Baltic Exchange's board recommends that shareholders accept SGX's offer (Amended)
THE Baltic Exchange's board has unanimously recommended that its shareholders vote in favour of Singapore Exchange's (SGX) proposed acquisition.
In an announcement on Monday evening, SGX said that it has entered into an implementation agreement with the Baltic Exchange that sets out the terms by which the latter will be acquired by an indirect wholly-owned subsidiary of SGX.
So far, SGX has received irrevocable undertakings from Baltic shareholders representing 74 per cent of total votes in favour of the acquisition.
It needs at least 75 per cent for the acquisition to go through, on top of approval from the Financial Conduct Authority in the UK and sanction of the scheme by the UK court.
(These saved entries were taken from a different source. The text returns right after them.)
Simulation summary

With hybrid DFT (HSE06), we obtain for NaCrO2 (C2/m) a largest atomic spin magnetic moment of 2.846 μB.
Calculations on Cl12NiTa2 (P-1, no. 2) (under uniaxial strain of -3.6% in the [100] direction) with PBEsol+SOC yield a largest atomic spin magnetic moment of 1.394 μB and a largest absolute orbital contribution to an atom's magnetic moment of 0.145 μB.
With PBEsol+SOC, we obtain for Cd2Mn2SSe3 (P1, no. 1) a largest atomic spin magnetic moment of 4.214 μB and a largest absolute orbital contribution to an atom's magnetic moment of 0.011 μB.
Calculations on Br3Fe (R-3, no. 148) (pressure: 1 GPa) with mBEEF yield a largest atomic spin magnetic moment of 3.896 μB. As measured, Br3Fe (R-3) at ambient pressure has an ordered moment of 4.9 μB (single crystal, for Fe, 4.8 K, single-crystal neutron diffraction).
Calculations on Br6HfV (P-31m, no. 162) (spin-parallel state) with r2SCAN+D3(BJ) yield a largest atomic spin magnetic moment of 2.454 μB.
Calculations on Li3O4U (I4/mmm, no. 139) with mBEEF yield a largest atomic spin magnetic moment of 1.074 μB.
Calculations on OPu (R-3m, no. 166) (under uniaxial strain of +1.6% in the [1-100] direction) with DFT (r2SCAN) yield a largest atomic spin magnetic moment of 4.999 μB.
Calculations on Br6Ni2Zn (P-31m, no. 162) (using the CdNi2Br6 cell parameters) with DD-r2SCANH yield a largest atomic spin magnetic moment of 1.642 μB.
With hybrid DFT (HSE06), we obtain for MnS3Sn (P21/m, no. 11) a largest atomic spin magnetic moment of 3.554 μB.
With HISS, we obtain for BiCrSe2 (R-3m, no. 166) a largest atomic spin magnetic moment of 3.133 μB.
Calculations on FeCuC5N6O (I4mm) (+1.6% biaxial strain in the (110) plane) with WC yield a largest atomic spin magnetic moment of 0.620 μB.
With DFT (PBEsol), we obtain for Fe3Pd4Si (I4/mmm, no. 139) (remark: not the ground state) a largest atomic spin magnetic moment of 2.889 μB.
Calculations on K2NiPbO4 (P2/m) (spins alternating (010) planes) with GAM yield a largest atomic spin magnetic moment of 1.503 μB.
Calculations on Cl6CoTi (R-3, no. 148) (using the MnTiCl6 cell parameters) with hybrid DFT (HSE06) yield a largest atomic spin magnetic moment of 2.716 μB and an optical transition energy (median) of 6.780 eV.
With DFT (PBE), we obtain for B6Cr2Ni21 (Fm-3m, no. 225) a largest atomic spin magnetic moment of 2.640 μB.
With HSE12, we obtain for rutile O2V (P42/mnm, no. 136) (under uniaxial strain of -2.25% in the [110] direction) a largest atomic spin magnetic moment of 0.888 μB.
With r2SCAN+D3(BJ), we obtain for HfS6VZr (Cm, no. 8) (opposite spins on successive (010) layers) a largest atomic spin magnetic moment of 1.080 μB and a total energy referenced to the ferromagnetically initialised calculation of 2.08 meV per V atom.
Calculations on ClNU (P4/nmm, no. 129) with rVV10 yield a largest atomic spin magnetic moment of 1.614 μB.
With DFT-LDA, we obtain for Cl3V (C2/c, no. 15) (pressure: 2 GPa) a largest atomic spin magnetic moment of 1.881 μB.
With DFT-LDA, we obtain for TiVPtS6 (Cm) (-3% biaxial strain in the (010) plane) a largest atomic spin magnetic moment of 0.817 μB, an elastic strain energy of 12.61 meV atom⁻¹ and a mean biaxial stress (tension positive) of -4.238 GPa.
Calculations on CsFe2P2 (I4/mmm, no. 139) (using the CsFe2As2 cell parameters) with DFT (PBEsol) (remark: doubtful) yield a largest atomic spin magnetic moment of 0.189 μB.
Calculations on Ag2PuCl6 (C2/m) with DFT (r2SCAN) yield a largest atomic spin magnetic moment of 4.391 μB.
With PBEsol+SOC, we obtain for NiSnCl6 (R-3) a largest atomic spin magnetic moment of 1.401 μB and a largest absolute orbital contribution to an atom's magnetic moment of 0.144 μB.
With HSE12s, we obtain for CrMo2NPd (P4/mmm, no. 123) (remark: doubtful) a largest atomic spin magnetic moment of 3.161 μB.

As earlier announced, SGX said Baltic shareholders will receive £160.41 per share in cash. They will also receive £19.30 per share in cash as a special dividend. Together, these value the Baltic Exchange's entire issued share capital at about £87 million (S$154 million).
SGX first entered into exclusive negotiations with the Baltic on May 25, beating other suitors for the maritime data provider which reportedly included the London Metal Exchange, CME Group, ICE, China Merchants Group and Platts.
Amendment note: An earlier version of the article stated that Baltic Exchange shareholders will receive £18.80 per share as a special dividend. The figure has been revised upwards to £19.30 per share in the latest announcement. The article has been amended to reflect this.